ASSIGNMENT:
Answer the following from the forum thread on passing file descriptors to QEMU.
(a) In the quoted patch, what path prefix does the strstart call check for?
(b) On what date and at what time (UTC) is comment #4 by Corey Bryant marked as posted?
(c) According to the "key point", what can QEMU guarantee about FDs, regardless of client behaviour?

DOCUMENT SEGMENT section start

Hmm, I'm not sure I understand what the use case is for the 'force'
parameter ? In my proof of concept I left out the  block of code
from qemu_open() you had for dup'ing the FD with various different
flags set, but that was just for brevity. I think it ought to fit
in the same way, unless you're refering to a different area of the
code.

>> >>@@ -83,6 +158,26 @@ int qemu_open(const char *name, int flags, ...)
> >>  {
> >>      int ret;
> >>      int mode = 0;
> >>+    const char *p;
> >>+
> >>+    /* Attempt dup of fd for pre-opened file */
> >>+    if (strstart(name, "/dev/fdlist/", &p)) {
> >>+        int idx;
> >>+    int fd;
> >>+
> >>+        idx = qemu_parse_fd(p);
> >>+        if (idx == -1) {
> >>+            return -1;
> >>+        }
> >>+
> >>+    fd = qemu_fdlist_dup(idx);
> >>+    if (fd == -1) {
> >>+        return -1;
> >>+    }
> >>+
> >>+    /* XXX verify flags match */

eg, this part of the code you had some work related to
'flags'

> >>+    return fd;
> >>+    }
> >>
> >>      if (flags & O_CREAT) {
> >>          va_list ap;

Daniel
Corey Bryant June 26, 2012, 10:46 p.m. UTC | #4
On 06/26/2012 04:42 PM, Daniel P. Berrange wrote:
> On Tue, Jun 26, 2012 at 02:40:03PM -0400, Corey Bryant wrote:
>>
>>
>> On 06/26/2012 11:37 AM, Corey Bryant wrote:
>>>
>>>
>>> On 06/26/2012 11:03 AM, Daniel P. Berrange wrote:
>>>> On Tue, Jun 26, 2012 at 03:11:40PM +0100, Daniel P. Berrange wrote:
>>>>> On Tue, Jun 26, 2012 at 09:52:51AM -0400, Corey Bryant wrote:
>>>>>>> So now from a client's POV you'd have a flow like
>>>>>>>
>>>>>>>     * drive_add "file=/dev/fd/N"  FDSET={N}
>>>>>>
>>>>>> IIUC then drive_add would loop and pass each fd in the set via
>>>>>> SCM_RIGHTS?
>>>>>
>>>>> Yes, you'd probably use the JSON to tell QEMU exactly
>>>>> how many FDs you're intending to pass with the command,
>>>>> and then once the command is received, you'd have N*SCM_RIGHTS
>>>>> messages sent/received.
>>>>>
>>>>>>>
>>>>>>> And in QEMU you'd have something like
>>>>>>>
>>>>>>>     * handle_monitor_command
>>>>>>>          - recvmsg all FDs, and stash them in a thread local
>>>>>>> "FDContext"
>>>>>>>            context
>>>>>>>          - invoke monitor command handler
>>>>>>>                - Sees file=/dev/fd/N
>>>>>>>                - Fetch /dev/fd/N from "FDContext"
>>>>>>>                - If success remove /dev/fd/N from "FDContext"
>>>>>>>          - close() all FDs left in "FDContext"
>>>>>>>
>>>>>>> The key point with this is that because the FDs are directly
>>>>>>> associated with a monitor command, QEMU can /guarantee/ that
>>>>>>> FDs are never leaked, regardless of client behaviour.

DOCUMENT SEGMENT section end
SOURCE MATERIAL section start

["O", 0.7885, 0.8674, 0.7436], ["Hf", 0.699, 0.9906, 0.7875], ["O", 0.3604, 0.8586, 0.7474], ["O", 0.4724, 0.3629, 0.6459], ["O", 0.7361, 0.7051, 0.6809], ["Hf", 0.0813, 0.9874, 0.6204], ["Hf", 0.6266, 0.6772, 0.8009], ["O", 0.7277, 0.0818, 0.8433], ["O", 0.7755, 0.8224, 0.5944], ["O", 0.8334, 0.0764, 0.7619], ["Hf", 0.3832, 0.6772, 0.7363], ["O", 0.7458, 0.2221, 0.5147], ["O", 0.0463, 0.782, 0.793], ["O", 0.042, 0.5958, 0.7029], ["O", 0.9868, 0.9789, 0.5654], ["O", 0.4189, 0.4947, 0.875], ["O", 0.879, 0.3919, 0.4848], ["Hf", 0.9021, 0.9758, 0.7119], ["O", 0.02, 0.0976, 0.7276], ["O", 0.2443, 0.1865, 0.5194], ["Hf", 0.925, 0.2343, 0.7485], ["O", 0.5096, 0.0868, 0.5963], ["Hf", 0.6454, 0.0974, 0.9022], ["Hf", 0.8308, 0.6159, 0.8673], ["Hf", 0.1108, 0.1159, 0.9238], ["Hf", 0.7878, 0.1281, 0.6388], ["Ca", 0.3588, 0.5637, 0.6319], ["O", 0.6336, 0.5086, 0.4878], ["O", 0.3422, 0.3162, 0.8449], ["O", 0.4011, 0.9178, 0.5761], ["Ca", 0.6045, 0.4403, 0.8918], ["O", 0.3929, 0.8736, 0.4906], ["O", 0.7948, 0.7709, 0.8967], ["O", 0.0589, 0.5257, 0.5182], ["O", 0.4784, 0.7596, 0.8517], ["O", 0.6267, 0.1642, 0.7819], ["O", 0.0585, 0.0689, 0.4825], ["O", 0.0336, 0.8555, 0.7079], ["Hf", 0.1949, 0.8031, 0.9435], ["O", 0.2356, 0.714, 0.5212], ["O", 0.4499, 0.5965, 0.7885], ["O", 0.6471, 0.6165, 0.8613], ["O", 0.2553, 0.6211, 0.8419], ["O", 0.7542, 0.4819, 0.5692], ["O", 0.3491, 0.7209, 0.5966], ["O", 0.5236, 0.722, 0.9337], ["Hf", 0.66, 0.2396, 0.7224], ["Hf", 0.3661, 0.8602, 0.6359], ["O", 0.3256, 0.7244, 0.6754], ["Hf", 0.0863, 0.1255, 0.5362], ["O", 0.353, 0.2348, 0.5924], ["O", 0.835, 0.436, 0.8544], ["O", 0.5259, 0.4982, 0.5826], ["Hf", 0.8442, 0.3363, 0.5446], ["O", 0.482, 0.3305, 0.9452], ["O", 0.1674, 0.4349, 0.8027], ["Hf", 0.1274, 0.743, 0.8456], ["Hf", 0.1096, 0.4766, 0.7408], ["O", 0.0187, 0.3363, 0.8891], ["O", 0.7507, 0.2511, 0.8948], ["O", 0.2197, 0.8821, 0.8187], ["O", 0.2866, 0.501, 0.7335], ["Hf", 0.639, 0.5947, 0.5386], ["O", 0.5786, 0.9639, 0.7414], ["O", 0.6129, 0.9603, 0.5253], ["O", 0.7742, 0.3109, 0.763], ["O", 0.4892, 0.1843, 0.7139], ["O", 0.1955, 0.0355, 0.5749], ["O", 0.3851, 0.0221, 0.6679], ["O", 0.1848, 0.8666, 0.6411], ["O", 0.6186, 0.1428, 0.9659], ["O", 0.8047, 0.6832, 0.8141], ["O", 0.4649, 0.5563, 0.6954], ["O", 0.2602, 0.1798, 0.9091], ["O", 0.5697, 0.7487, 0.5627], ["Hf", 0.3365, 0.4704, 0.8142], ["Hf", 0.8924, 0.8302, 0.5484], ["O", 0.5566, 0.9512, 0.8939], ["O", 0.0732, 0.314, 0.7237], ["O", 0.4716, 0.1064, 0.5115], ["Ca", 0.9059, 0.6808, 0.7558], ["Hf", 0.1687, 0.1704, 0.7032], ["Hf", 0.6376, 0.3809, 0.6152], ["Hf", 0.452, 0.1835, 0.6478], ["Hf", 0.1771, 0.8734, 0.7606], ["Hf", 0.4181, 0.3851, 0.7134], ["O", 0.2408, 0.4255, 0.9386], ["O", 0.6548, 0.8465, 0.8198], ["O", 0.6101, 0.3391, 0.8324], ["O", 0.5584, 0.7297, 0.7334], ["Hf", 0.403, 0.7571, 0.5401], ["O", 0.414, 0.0761, 0.7966], ["O", 0.1114, 0.6832, 0.9795], ["Hf", 0.753, 0.2552, 0.8238], ["Hf", 0.6543, 0.8491, 0.699], ["O", 0.4194, 0.3523, 0.7747]]}, "definitions": "The barrier for holes is the channel's valence edge less the insulator's, and that for electrons is the insulator's conduction edge less the channel's. By our own rule, the glass's valence edge passes over one filled level for every 20 anions, which in oxides usually puts it 0.2 to 0.7 eV under the highest, and with nitrogen can put it further. Its conduction edge passes over up to as many empty levels that are spread over fewer than ten atoms.", "run_times": ["r²SCAN and HSE06 on the channel's crystal in our DFT code (8 atoms): 322 s on 16 vCPUs (Intel Xeon).", "melt, quench and vibrations 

"kinetic_energy": "O 73%, Sr 15%", "motion": "turns V₂O₇ groups"}, {"frequency_cm-1": -7, "symmetry": "B2u (∥ b)", "relative_intensity": 0, "raman_active": false, "kinetic_energy": "O 71%", "motion": "turns V₂O₇ groups"}, {"frequency_cm-1": 11, "symmetry": "Au", "relative_intensity": null, "raman_active": false, "kinetic_energy": "O 49%, V 31%, Cu 18%", "motion": "shifts V₂O₇ groups"}, {"frequency_cm-1": 41, "symmetry": "B1g", "relative_intensity": null, "raman_active": true, "kinetic_energy": "O 55%, V 26%"}, {"frequency_cm-1": 42, "symmetry": "B3g", "relative_intensity": null, "raman_active": true, "kinetic_energy": "Sr 38%, O 23%, V 22%"}, {"frequency_cm-1": 42, "symmetry": "Ag", "relative_intensity": null, "raman_active": true, "kinetic_energy": "Sr 39%, V 22%, O 21%"}, {"frequency_cm-1": 44, "symmetry": "B3u (∥ a)", "relative_intensity": 0, "raman_active": false, "kinetic_energy": "O 40%, V 33%, Cu 19%", "motion": "shifts V₂O₇ groups"}, {"frequency_cm-1": 66, "symmetry": "B2g", "relative_intensity": null, "raman_active": true, "kinetic_energy": "O 36%, V 35%, Cu 24%", "motion": "shifts V₂O₇ groups"}, {"frequency_cm-1": 66, "symmetry": "B1u (∥ c)", "relative_intensity": 2, "raman_active": false, "kinetic_energy": "Sr 72%, O 16%"}, {"frequency_cm-1": 73, "symmetry": "Au", "relative_intensity": null, "raman_active": false, "kinetic_energy": "O 49%, Sr 30%, V 21%", "motion": "turns V₂O₇ groups"}, {"frequency_cm-1": 82, "symmetry": "Ag", "relative_intensity": null, "raman_active": true, "kinetic_energy": "Sr 70%"}, {"frequency_cm-1": 82, "symmetry": "Au", "relative_intensity": null, "raman_active": false, "kinetic_energy": "O 48%, Sr 43%"}, {"frequency_cm-1": 84, "symmetry": "B3u (∥ a)", "relative_intensity": 0, "raman_active": false, "kinetic_energy": "Sr 76%"}, {"frequency_cm-1": 86, "symmetry": "B1g", "relative_intensity": null, "raman_active": true, "kinetic_energy": "Sr 92%"}, {"frequency_cm-1": 91, "symmetry": "B2g", "relative_intensity": null, "raman_active": true, "kinetic_energy": "Sr 84%"}, {"frequency_cm-1": 98, "symmetry": "B2u (∥ b)", "relative_intensity": 4, "raman_active": false, "kinetic_energy": "O 48%, Sr 46%"}, {"frequency_cm-1": 99, "symmetry": "B1g", "relative_intensity": null, "raman_active": true, "kinetic_energy": "O 59%, V 28%"}, {"frequency_cm-1": 101, "symmetry": "B1u (∥ c)", "relative_intensity": 0, "raman_active": false, "kinetic_energy": "O 34%, Cu 30%, V 26%"}, {"frequency_cm-1": 108, "symmetry": "B3g", "relative_intensity": null, "raman_active": true, "kinetic_energy": "O 73%", "motion": "turns V₂O₇ groups"}, {"frequency_cm-1": 108, "symmetry":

SOURCE MATERIAL section end

RESULT FOR THIS EXERCISE:
(a) "/dev/fdlist/"
(b) June 26, 2012, 10:46 p.m. UTC
(c) That FDs are never leaked.